As I ventured into this opaque world, more and more people crawled out of newly laid wood floors to tell me that there was no money in it any longer, the good days of massive profits were over, our project was doomed and I'd be better off buying a few cheap buy-to-let fleapits in Streatham.

The bland leading the bland.

So, full of all this optimism and encouragement, we set out on our search.

My secret weapon in all this is of course Ms Kellett, the buying agent, who took us out on a couple of 'tours' back in early summer so we could see the problems.
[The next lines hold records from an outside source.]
{"formula": "(010) Ge2SnTe3 surface", "sg": "Cm", "case": "4.2-Å-thick slab", "xc": "PBE", "remark": "doubtful: it includes the strain energy of another functional's geometry", "specific surface energy [J m⁻²]": 0.15}
{"formula": "(11-20) 2H-AlP surface", "case": "9.7-Å-thick slab", "xc": "PBEsol", "specific surface energy [J m⁻²]": 0.90}
{"formula": "(11-20) CdS2Zn surface", "sg": "R3m", "case": "7.9-Å-thick slab", "xc": "PET-OMat-S (machine-learned potential)", "specific surface energy [J m⁻²]": 0.32}
{"formula": "gupeiite (Fe3Si)", "case": "(110) surface, 7.9-Å-thick slab", "xc": "PBE", "specific surface energy [J m⁻²]": 2.25}
{"formula": "ScAlN2", "sg": "P4/mmm", "case": "(110) surface, 4.3 Å film", "xc": "PBE", "remark": "doubtful: it includes the strain energy of another functional's geometry", "specific surface energy [J m⁻²]": 0.98}
{"formula": "(110) AlGaScTa surface", "sg": "Pmm2", "case": "9.4-Å-thick slab", "xc": "PBE", "remark": "doubtful: it includes the strain energy of another functional's geometry", "specific surface energy [J m⁻²]": 1.34}
{"formula": "(001) Mg4O5Zn surface", "sg": "Immm", "case": "7.4-Å-thick slab", "xc": "PBE", "remark": "doubtful: it includes the strain energy of another functional's geometry", "specific surface energy [J m⁻²]": 2.16}
{"formula": "(001) In surface", "sg": "Im-3m", "case": "9.3-Å-thick slab", "xc": "PBE", "remark": "doubtful: it includes the strain energy of another functional's geometry", "specific surface energy [J m⁻²]": 0.39, "lab value": "In (phase not stated): mean surface energy = 0.674 J/m² (high temperature, printed temperature unit doubtful)"}
{"formula": "(001) In2N3Y surface", "sg": "Immm", "case": "19.9-Å-thick slab", "xc": "PW91", "remark": "doubtful: it includes the strain energy of another functional's geometry", "specific surface energy [J m⁻²]": 1.90}
{"formula": "(11-20) ferroelectric LiNbO3 surface", "case": "7.8-Å-thick slab", "xc": "LDA", "remark": "doubtful: it includes the strain energy of another functional's geometry", "specific surface energy [J m⁻²]": 1.55}
{"formula": "GaAlNP", "sg": "R3m", "case": "(11-20) surface, 7.1 Å film", "xc": "PBE+D3(BJ)", "remark": "doubtful: it includes the strain energy of another functional's geometry", "specific surface energy [J m⁻²]": 0.84}
{"formula": "(100) NbSe8Ta surface", "sg": "P422", "case": "11.8-Å-thick slab", "xc": "PBE", "remark": "doubtful: it includes the strain energy of another functional's geometry", "specific surface energy [J m⁻²]": 0.05}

1. Au2GeSb [R-3m], (11-20) surface, 7.9 Å film: hybrid DFT (HSE06) work function 4.70 eV
2. SrMgPdAg [#160], Pt at the Pd position (PtPd), 1-in-8 replacement: DFT (r2SCAN) substitution energy -0.53 eV
3. IrWO₅ [#38], neutral vacant O site (VO) (next to 1 Ir and 1 W), 28-atom host supercell: DFT (r2SCAN) density of states within about 0.4 eV of the Fermi level 0.297 states/eV per atom
4. NaTl₃Cu₄Te₂O₁₂ [#12], Pb at the Tl position (PbTl) (site 2 of 2), 1-in-6 replacement: HSEsol (remark: not the ground state) calculated widest gap near the Fermi level 2.401 eV, calculated gap between filled and empty levels 0.000 eV, net spin moment of the cell 7 μB, largest spin moment on one atom 0.688 μB
5. SrNiCuGa [R3m], Zn substituting for Cu, 1 in 8: DFT (r2SCAN) lattice constant a 4.199 Å, lattice constant c 15.81 Å, mean distance from the doped site to its 6 nearest neighbours 2.510 Å, change in volume per atom 0.604 %
6. Fr₂MgS₂ [#72]: PET-MAD-S 1.6 (machine-learned potential) formation energy -1.44 eV per atom
7. RbLiTe [#129]: MS1 calculated widest gap near the Fermi level 3.055 eV, calculated gap between filled and empty levels 3.055 eV
8. (112̄0) FrCrSe₂ surface [#160], 5.8-Å-thick slab: r²SCAN+SOC net magnetic moment 0.75 μB per atom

Computed values

ordered Cd0.75Zn0.25Te (Amm2), uniaxial [100] strain of -1.5% / PBE0-1/3 / calculated minimum direct band gap 2.707 eV / strain-induced change in total energy 1.119 meV/atom / tension-positive uniaxial stress -0.718 GPa
CsRbMg2P2 (P4mm) / DD-r2SCANH / calculated minimum direct band gap 2.746 eV
MgSbS2Br (C2/m) / LDA / calculated minimum direct band gap 1.744 eV
AlBN2 (R3m) / SCAN0 / calculated minimum direct band gap 6.510 eV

Calculations on FeGe2 (space group I4/mcm) (double counting: fixed, bands: r2scan, kelvin: 600) with r2SCAN+DMFT at 600 K with a fixed double counting yield a resistivity change with the assumed scattering rate scaled by 0.1 of 39 % and an electronic thermal conductivity κe in the paramagnetic state at 600 K from DMFT of 19.4 W/(m K). With r2SCAN, we obtain for W5Cu2Al13 (space group I4/m) a net magnetic moment μ of 0.00 Bohr magnetons per atom. Calculations on orthorhombic SnPt₂Zn₂O₈ (space group Cmc2₁) with r2SCAN yield a volume per atom of 11.6 Å³/atom. Calculations on Sr2AuO3 (space group C2/m) with r2SCAN with independent particles and HSE06's gap, at 589 nm yield a birefringence at 589 nm (if below the direct band gap) of 4.028 and a n at 589 nm (for ħω < direct Eg) of 3.99.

Computed values

* (1-10) C18H20N4NiO6 surface (P-1), top layer H (out of H2O), then H, half a layer of C, C, H (out of CH), C, H, C (out of CH), H, half a layer of C, CO, H, HO (out of H2O) and N, from the bulk band edges: HSE06 electron affinity (EA) 1.31 eV
* Cs3ZnH5 (I4/mcm), V_H center, site 4c at 0 0 0: r²SCAN with HSE06 band edges (remark: further charges may be stable) (+/0) level relative to the valence band maximum 2.38 eV, (+/0) level's depth below the conduction band minimum 1.33 eV
* ZnBeSi2N4 (I-4), Li on Zn's site: r²SCAN with HSE06 band edges (remark: further charges may be stable) N_unpaired (q = 0) 1, N_unpaired (q = -1) 0.00
* (100) Al3O3N surface (Pnma), top layer half a layer of AlON, then Al2O2, AlON and Al2O2: r2SCAN filled surface-state level above Ev 1.19 eV, onset of empty surface states below the bulk CB edge 1.30 eV, direction-averaged surface stress (tensile positive) -1.2 N/m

GFN1-xTB (tight binding) run on 2H-SSeW finished: atomic volume = 17.8 A^3/atom
CHGNet 0.3.0 (machine-learned potential) run on CdSe2Zn in No. 115 finished: atomic volume = 26.6 A^3/atom
PBE run on O6SnTiZn2 in No. 12 finished: ΔH_f = -1.92 eV atom⁻¹
LDA run on wurtzite magnesium telluride, (0001) in-plane biaxial strain of -3% finished: computed band gap = 2.41 eV [measured: unstrained MgTe (β, wurtzite, P63mc): band gap = 3.49 eV (direct)]
SCAN run on hafnium titanate (HfTiO4) in No. 119, (110) in-plane biaxial strain of +1% finished: computed band gap = 2.71 eV [measured: HfTiO4 (orthorhombic, Pbcn): optical gap = 3.42 eV (nanostructure, nanocrystalline sputtered film, allowed indirect transition, optical transmission)]
PBEsol run on IrCu2 in I4/mmm, -1% biaxial strain in the (110) plane finished: mean density of states in a window of roughly ±0.2 eV centred on E_F = 0.903 states/eV per atom, mean carrier speed at the Fermi energy = 3.729 10⁵ m/s, strain energy per atom = 2.596 meV per atom
PBEsol run on NaLiSe2 in P-3m1 finished: atomic volume = 21.9 A^3/atom
HSE06@PBE run on Ga3InN6Y2 in No. 157, (0001) in-plane biaxial strain of -3% finished: computed minimum direct band gap = 2.661 eV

These fast sorties round six or seven properties in a day helped refine our brief for when we started searching in earnest after a few weeks idling in the sun, sea and silly prices of St Tropez.

So, with many apologies to Mr Cowell, this is what we've been looking for:





X-tra space

With prime London property fetching anything from £1500-£4000 per square foot, any extra space you can create via extensions, basements, mezzanines or mansard developments is like finding a goldmine. And the way some people excavate, you'd think they were literally digging a mine.

Along Walton Street from where we live someone is planning to go down 50ft, create three new subterranean floors and 1000s of square feet. It will add millions to the value of the house, and ruin the lives of local residents for up to four years! 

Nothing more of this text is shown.